With interest in hemp fashions and accessories gradually growing among eco-conscious consumers, German firm Cannamoda is working toward a future in which raw material can be more broadly sourced closer to the company’s Sachsenheim, Germany operations near Stuttgart.
”We recently took delivery of a 50% hemp, 50% cotton material based on German-grown hemp,” said Petra Rusch, manager of Cannamoda, a designer, producer and seller of a constantly evolving range of hemp fashions and accessories. The company turns out hand-made, high-quality hemp lingerie, menswear, womenswear, t-shirts, children’s clothing and accessories. The 50/50 blend was created following development earlier this year of a 30% hemp, 70% cotton yarn for weaving jeans, Rusch said.
Hemp textiles from Europe
Even across the whole of Europe, hemp production for textiles barely registers in the European Industrial Hemp Association’s breakdown of the continent’s hemp production, with the majority of such materials being imported from China.
“There are some small hemp growing operations for textiles in northern Germany and the University of Reutlingen is studying hemp textiles,” Rusch said of Germany, “but it was only recently that domestic production of such products was possible.”

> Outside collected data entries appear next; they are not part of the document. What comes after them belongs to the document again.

Relaxed structures: Pbam Y4C5(100) on Fm-3m Li2S(110)

3 cells of Y4C5(100) on 6 of Li2S(110), with [001] along [001]; the film is strained by +3.1% and +0.6% in the plane and −1.2% along its normal. The learned potential PET-MAD placed the film on the substrate, for up to three pairs of terminations. DFT then relaxed up to 6 Å on each side of the interface, with the rest of the substrate held and the rest of the film rigid, and the same atoms of each slab alone.

The interface (60 C, 108 Li, 54 S and 48 Y atoms), relaxed in r2SCAN+rVV10:
270
Lattice="0 11.3196 0 -12.0062 0 0 0 0 44.8" pbc="T T F"
S -12.002 0 7.005
S -8 0 7.005
S -3.998 0 7.005
S -12.002 5.66 7.005
S -8 5.66 7.005
S -3.998 5.66 7.005
Li -10.003 1.264 7.076
Li -6.001 1.264 7.076
Li -1.999 1.264 7.076
Li -10.003 4.395 7.069
Li -6.001 4.395 7.069
Li -1.998 4.395 7.069
Li -10.003 6.924 7.076
Li -6.001 6.924 7.076
Li -1.999 6.924 7.076
Li -10.003 10.054 7.069
Li -6.001 10.054 7.069
Li -1.998 10.054 7.069
S -10.004 2.831 8.935
S -6.002 2.831 8.935
S -2 2.831 8.935
S -10.004 8.49 8.935
S -6.002 8.49 8.935
S -2 8.49 8.935
Li -8.004 1.399 8.977
Li -4.002 1.399 8.977
Li 0 1.399 8.977
Li -8.004 4.262 8.978
Li -4.002 4.262 8.978
Li 0 4.262 8.978
Li -8.004 7.059 8.977
Li -4.002 7.059 8.977
Li 0 7.059 8.977
Li -8.004 9.922 8.978
Li -4.002 9.922 8.978
Li 0 9.922 8.978
S -12.005 0 10.983
S -8.003 0 10.983
S -4.001 0 10.983
Li -10.005 1.413 10.966
Li -6.003 1.413 10.966
Li -2.001 1.413 10.966
Li -10.003 4.248 10.965
Li -6.001 4.248 10.965
Li -1.999 4.248 10.965
S -12.005 5.66 10.983
S -8.003 5.66 10.983
S -4.001 5.66 10.983
Li -10.005 7.073 10.966
Li -6.003 7.073 10.966
Li -2.001 7.073 10.966
Li -10.003 9.908 10.965
Li -6.001 9.908 10.965
Li -1.999 9.908 10.965
Li -8.004 1.415 12.957
Li -4.002 1.415 12.957
Li 0 1.415 12.957
S -10.005 2.83 12.957
S -6.003 2.83 12.957
S -2.001 2.83 12.957
Li -8.004 4.245 12.957
Li -4.002 4.245 12.957
Li 0 4.245 12.957
Li -8.004 7.075 12.957
Li -4.002 7.075 12.957
Li 0 7.075 12.957
S -10.005 8.49 12.957
S -6.003 8.49 12.957
S -2.001 8.49 12.957
Li -8.004 9.905 12.957
Li -4.002 9.905 12.957
Li 0 9.905 12.957
S -8.004 0 14.958
S -4.002 0 14.958
S 0 0 14.958
Li -10.005 1.415 14.958
Li -6.003 1.415 14.958
Li -2.001 1.415 14.958
Li -10.005 4.245 14.958
Li -6.003 4.245 14.958
Li -2.001 4.245 14.958
S -8.004 5.66 14.958
S -4.002 5.66 14.958
S 0 5.66 14.958
Li -10.005 7.075 14.958
Li -6.003 7.075 14.958
Li -2.001 7.075 14.958
Li -10.005 9.905 14.958
Li -6.003 9.905 14.958
Li -2.001 9.905 14.958
Li -8.004 1.415 16.959
Li -4.002 1.415 16.959
Li 0 1.415 16.959
S -10.005 2.83 16.959
S -6.003 2.83 16.959
S -2.001 2.83 16.959
Li -8.004 4.245 16.959
Li -4.002 4.245 16.959
Li 0 4.245 16.959
Li -8.004 7.075 16.959
Li -4.002 7.075 16.959
Li 0 7.075 16.959
S -10.005 8.49 16.959
S -6.003 8.49 16.959
S -2.001 8.49 16.959
Li -8.004 9.905 16.959
Li -4.002 9.905 16.959
Li 0 9.905 16.959
Li -10.003 1.396 18.936
Li -10.063 4.28 18.915
S -0.022 5.676 18.909
Li -10.022 7.082 18.939
Li -10.01 9.928 18.938
S -4.015 11.301 18.926
Li -5.982 1.409 18.95
Li -1.997 1.399 18.965
Li -2.035 4.217 18.979
Li -5.922 4.261 18.969
S -7.993 5.681 18.982
S -3.995 5.665 18.989
Li -5.954 7.079 19.009
Li -2.045 7.092 19.006
Li -5.973 9.889 18.97
Li -2.002 9.885 19.005
S -11.999 11.308 18.958
S -7.975 11.309 18.956
Li -8.008 4.049 20.636
Li -7.928 1.367 20.923
Li -3.958 1.392 20.922
S -9.963 2.837 20.863
S -2 2.758 20.945
Li -0.113 4.199 20.887
Li -0.063 7.163 20.863
S -9.96 8.544 20.877
Li -7.912 9.896 20.931
Li -0.017 1.442 20.95
S -6.04 2.852 21.001
Li -8.007 7.112 20.962
Li -3.96 9.933 20.975
Li -0.072 9.952 21.045
Li -3.908 4.201 21.116
Li -3.976 7.012 21.131
S -6.01 8.44 21.104
S -2.027 8.512 21.09
S -11.888 5.69 22.625
Li -9.757 10.011 22.73
Li -9.671 1.52 22.805
Li -9.922 4.319 22.762
Li -10.039 7.229 22.808
S -4.06 0.062 22.852
Li -5.922 1.389 22.949
Li -6.279 4.392 22.897
Li -5.907 10.042 22.938
S -7.872 0.02 23.034
S -11.783 0.151 22.953
S -4.286 5.52 23.019
Li -2.253 1.528 23.208
Li -6.041 7.009 23.174
Li -2.127 6.341 23.43
Li -2.457 9.808 23.382
S -8.211 5.857 23.692
Li -3.406 4.245 24.92
Y -11.624 2.116 25.031
Y -11.634 9.688 25.06
Y -11.584 5.859 25.171
C -2.007 2.247 25.46
C -1.986 9.585 25.523
C -1.897 5.861 25.663
Y -8.735 0.245 25.794
Y -8.713 3.979 25.915
Y -8.757 7.77 25.913
C -3.084 2.246 26.16
C -3.069 9.634 26.196
C -3 5.872 26.333
C -11.101 0.243 26.486
C -11.028 3.965 26.576
C -11.055 7.796 26.584
Y -1.519 0.257 27.205
Y -1.458 7.76 27.296
C -8.285 2.066 27.388
C -6.973 2.113 27.375
Y -1.401 4.003 27.359
C -8.28 5.89 27.401
C -6.966 5.885 27.425
C -8.291 9.708 27.361
C -6.98 9.661 27.364
Y -10.603 2.082 28.162
Y -4.6 2.138 28.16
Y -10.587 5.887 28.213
Y -4.596 5.884 28.194
Y -10.61 9.689 28.16
Y -4.609 9.653 28.164
C -2.259 9.678 28.944
C -2.262 2.097 28.954
C -2.239 5.889 29.003
Y -7.432 0.228 29.098
C -0.935 2.07 29.069
Y -7.43 3.998 29.112
C -0.913 5.899 29.109
Y -7.43 7.777 29.104
C -0.939 9.697 29.072
C -5.123 0.226 29.814
C -5.122 3.995 29.834
C -5.122 7.78 29.829
C -9.252 2.105 30.41
C -9.251 5.883 30.414
C -9.249 9.661 30.398
Y -2.816 0.229 30.491
Y -2.816 3.991 30.512
Y -2.813 7.782 30.507
C -7.968 2.115 30.704
C -7.968 5.889 30.704
C -7.968 9.662 30.704
Y -5.655 2.112 31.406
Y -5.655 5.886 31.406
Y -5.655 9.659 31.406
Y -11.661 2.108 31.479
Y -11.661 5.882 31.479
Y -11.661 9.655 31.479
C -1.963 2.112 32.178
C -1.963 5.885 32.178
C -1.963 9.658 32.178
Y -8.802 0.214 32.359
C -3.268 2.113 32.423
Y -8.802 3.987 32.359
C -3.268 5.886 32.423
Y -8.802 7.761 32.359
C -3.268 9.66 32.423
C -11.123 0.218 33.069
C -11.123 3.991 33.069
C -11.123 7.764 33.069
C -6.996 2.107 33.734
C -6.996 5.88 33.734
C -6.996 9.654 33.734
Y -1.464 0.222 33.751
Y -1.464 3.996 33.751
Y -1.464 7.769 33.751
C -8.304 2.109 33.938
C -8.304 5.883 33.938
C -8.304 9.656 33.938
Y -10.651 2.108 34.704
Y -4.629 2.113 34.678
Y -10.651 5.881 34.704
Y -4.629 5.886 34.678
Y -10.651 9.654 34.704
Y -4.629 9.659 34.678
C -2.363 2.116 35.411
C -2.363 5.889 35.411
C -2.363 9.662 35.411
C -1.036 2.11 35.456
C -1.036 5.883 35.456
C -1.036 9.656 35.456
Y -7.503 0.223 35.61
Y -7.503 3.996 35.61
Y -7.503 7.77 35.61
C -5.099 0.225 36.39
C -5.099 3.999 36.39
C -5.099 7.772 36.39
C -8.993 2.112 36.606
C -8.993 5.885 36.606
C -8.993 9.659 36.606
Y -2.738 0.227 36.893
Y -2.738 4 36.893
Y -2.738 7.774 36.893
C -7.893 2.11 37.243
C -7.893 5.883 37.243
C -7.893 9.656 37.243
Y -5.569 2.111 37.856
Y -5.569 5.884 37.856
Y -5.569 9.658 37.856

The strained slab of Pbam Y4C5(100) alone (60 C and 48 Y atoms), relaxed in r2SCAN+rVV10:
108
Lattice="0 11.3196 0 -12.0062 0 0 0 0 25.92" pbc="T T F"
Y -11.563 2.102 6.539
Y -11.563 5.875 6.539
Y -11.563 9.648 6.539
C -1.864 2.102 7.118
C -1.864 5.875 7.118
C -1.864 9.648 7.118
Y -8.717 0.216 7.475
Y -8.717 3.989 7.475
Y -8.717 7.762 7.475
C -2.962 2.102 7.758
C -2.962 5.875 7.758
C -2.962 9.648 7.758
C -11.043 0.215 7.961
C -11.043 3.989 7.961
C -11.043 7.762 7.961
Y -1.43 0.215 8.782
Y -1.43 3.988 8.782
Y -1.43 7.761 8.782
C -8.26 2.102 8.923
C -6.941 2.102 8.932
C -8.26 5.876 8.923
C -6.941 5.875 8.932
C -8.26 9.649 8.923
C -6.941 9.648 8.932
Y -10.572 2.102 9.688
Y -4.565 2.101 9.691
Y -10.572 5.875 9.688
Y -4.565 5.874 9.691
Y -10.572 9.649 9.688
Y -4.565 9.647 9.691
C -2.203 2.1 10.498
C -2.203 5.874 10.498
C -2.203 9.647 10.498
Y -7.399 0.215 10.626
C -0.881 2.1 10.611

She sees a more close-to-home supply helping to align hemp-made fashions price-wise versus those made from more traditional materials, especially considering the value proposition hemp textiles provide – its comfort, durability and eco-friendliness.
Hot line of lingerie
One of the highlights of Cannamoda’s portfolio is a hot line of hemp lingerie, with prices ranging from a modest €25 to €40. Rusch said those prices – still above those for traditional intimate fashions – are due mainly to the relative high price of hemp raw materials and the fact that some partwork, such as lace, must undergo certification.

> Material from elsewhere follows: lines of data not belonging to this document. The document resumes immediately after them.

Relaxed structures from a DFT study of the etch step (*O)2ZrF2 + HF(g) + H2O(g) → (*O)ZrF3···*OH + H2O(g) (HF adding across the Zr-O back bond, with H2O as the proton's relay; once the site has reacted with 1 HF; Zr in place of the reacting Si atom; the site also has a dative bond to *OH) on α-cristobalite SiO2(101) with 4.9 single silanols per nm²

They can include metastable forms, forms that only their symmetry keeps from distorting, and reference structures, such as a clean host or a free molecule. Many lattices were held, and may come from another functional. Learned potentials proposed many of the starting structures, and made any amorphous part.

A slab (3 F, 19 H, 64 O, 31 Si and 1 Zr atoms), relaxed in r2SCAN+rVV10 with the first 40 atoms held:
118
Lattice="12.8567 0 0 -2.0524 12.6918 0 0 0 25" pbc="T T F"
H 7.08 2.814 6
H 3.353 5.987 6
H -0.375 9.16 6
H 8.755 12.333 6
H 1.73 0.184 6.474
H 10.859 3.357 6.474
H 7.132 6.53 6.474
H 3.405 9.703 6.474
O 5.86 1.102 7.332
O 2.133 4.275 7.332
O 11.262 7.448 7.332
O 7.535 10.621 7.332
Si 6.589 2.542 7.355
Si 2.862 5.715 7.355
Si -0.866 8.888 7.355
Si 8.264 12.061 7.355
Si 2.254 0.295 7.843
O 9.267 0.518 7.774
Si 11.383 3.467 7.843
O 5.539 3.691 7.774
Si 7.656 6.64 7.843
O 1.812 6.864 7.774
Si 3.929 9.813 7.843
O 10.941 10.037 7.774
O 0 2.816 7.898
O 9.129 5.989 7.898
O 5.402 9.162 7.898
O 1.675 12.335 7.898
Si 5.232 0.017 8.345
O 2.383 1.84 8.29
Si 1.505 3.19 8.345
O 11.512 5.013 8.29
Si 10.634 6.363 8.345
O 7.785 8.186 8.29
Si 6.907 9.536 8.345
O 4.058 11.358 8.29
O 7.806 2.577 8.414
O 4.078 5.75 8.414
O 0.351 8.923 8.414
O 9.481 12.096 8.414
Si 9.103 1.716 8.843
Si 1.65 8.064 8.846
Si 10.78 11.236 8.849
O 10.409 2.666 8.865
Si 5.381 4.894 8.852
O 6.679 5.855 8.862
O 2.953 9.023 8.864
O -0.777 12.195 8.862
O 1.521 3.842 9.824
O 10.649 7.032 9.814
O 6.94 10.18 9.827
O 5.275 0.61 9.851
O 8.886 1.071 10.315
O 5.22 4.32 10.35
O 1.46 7.462 10.329
O 10.578 10.649 10.339
H 5.434 12.002 10.875
Si 4.515 0.482 11.285
Si 0.895 3.696 11.3
O 9.107 5.569 11.338
Si 9.995 6.911 11.282
Si 6.315 9.99 11.297
O 1.601 11.797 11.258
O 0.09 2.296 11.37
O 5.433 8.646 11.352
O 3.544 1.771 11.482
O -0.095 4.931 11.607
O 9.059 8.185 11.594
O 5.396 11.339 11.583
Si 9.445 1.489 11.791
O 9.677 3.088 11.847
Si 1.986 7.743 11.835
Si 5.731 4.56 11.872
Si -1.757 10.908 11.851
O 10.884 0.773 12.021
O 7.197 3.927 12.108
O 3.439 7.091 12.07
O 2.123 9.327 12.102
O -0.322 10.221 12.087
O -1.586 12.496 12.117
O 5.837 6.139 12.208
Si 12.422 1.118 12.33
Si 8.746 4.332 12.313
Si 1.217 10.648 12.336
O 2.065 3.725 12.417
O 11.177 6.876 12.384
Si 4.971 7.486 12.408
O 7.434 10.028 12.445
O 5.564 0.464 12.491
Si 3.386 2.828 12.709
Si -0.342 6.058 12.75
O 4.678 3.794 12.831
O 0.933 7.046 12.849
Si 8.801 9.23 12.814
O 8.416 1.025 12.91
O 10.031 10.275 12.881
Zr 4.965 12.504 13.656
O 12.489 1.564 13.916
O 9.011 4.66 13.88
O 5.237 8.004 13.917
O 1.432 11.179 13.855
O 3.057 2.082 14.116
H 9.873 5.015 14.134
H 4.93 8.906 14.123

While Rusch first got started in hemp clothing design in the 1990s with moderate success selling a children’s line, “that all collapsed around 2000,” she said. But with the re-emergence of industrial hemp she sees the market coming back to life. She restarted in the business in 2014 with the launch of Cannamoda.
“Now’s the right time to start again,” said Rusch, who taught school after her first hemp business dried up, but who’s now back on the fashion trade fair and exhibition circuit with her Cannamoda-designed clothing line. “The reactions are different now. People still don’t know much about hemp materials, but they are willing to listen.”
Along with what Rusch sees as better timing, Cannamoda is also running a crowdfunding campaign to put money in the company’s coffers for continuing development.
Mother’s sewing lessons
Rusch’s design skills were developed as a child. “My mother started to teach me to sew when I was 8 years old,” Rusch said, “and I always liked making things with my hands.” She first got interested in hemp clothing when a friend brought her a bolt of the material and asked her to fashion him a pair of jeans.
From there, she began to fashion a children’s clothing line and started wholesale marketing at Frankfurt trade fairs – jumping into the market much too early, she admitted.
“It was all too new and exotic, and hemp’s connection to marijuana was always something that held the products back,” she said of those early days in the business, when “so much institutional knowledge about hemp had been lost.”
German loom technology
While Cannamoda still has to import some hemp yarn from Italy, Rusch produces all of the company’s textiles on specialized German machines in a factory near Stuttgart. “We’ve developed the process to eventually make 100% hemp material,” she said of the production tests.
For now, Cannamoda’s sales are through the company’s online shop while Rusch looks to build out a retail network. It’s all with two key factors in mind, Rusch said. “We need intelligent and authentic solutions that allow us to achieve commercial objectives while at the same time acting in a responsible, sustainable way,” she said.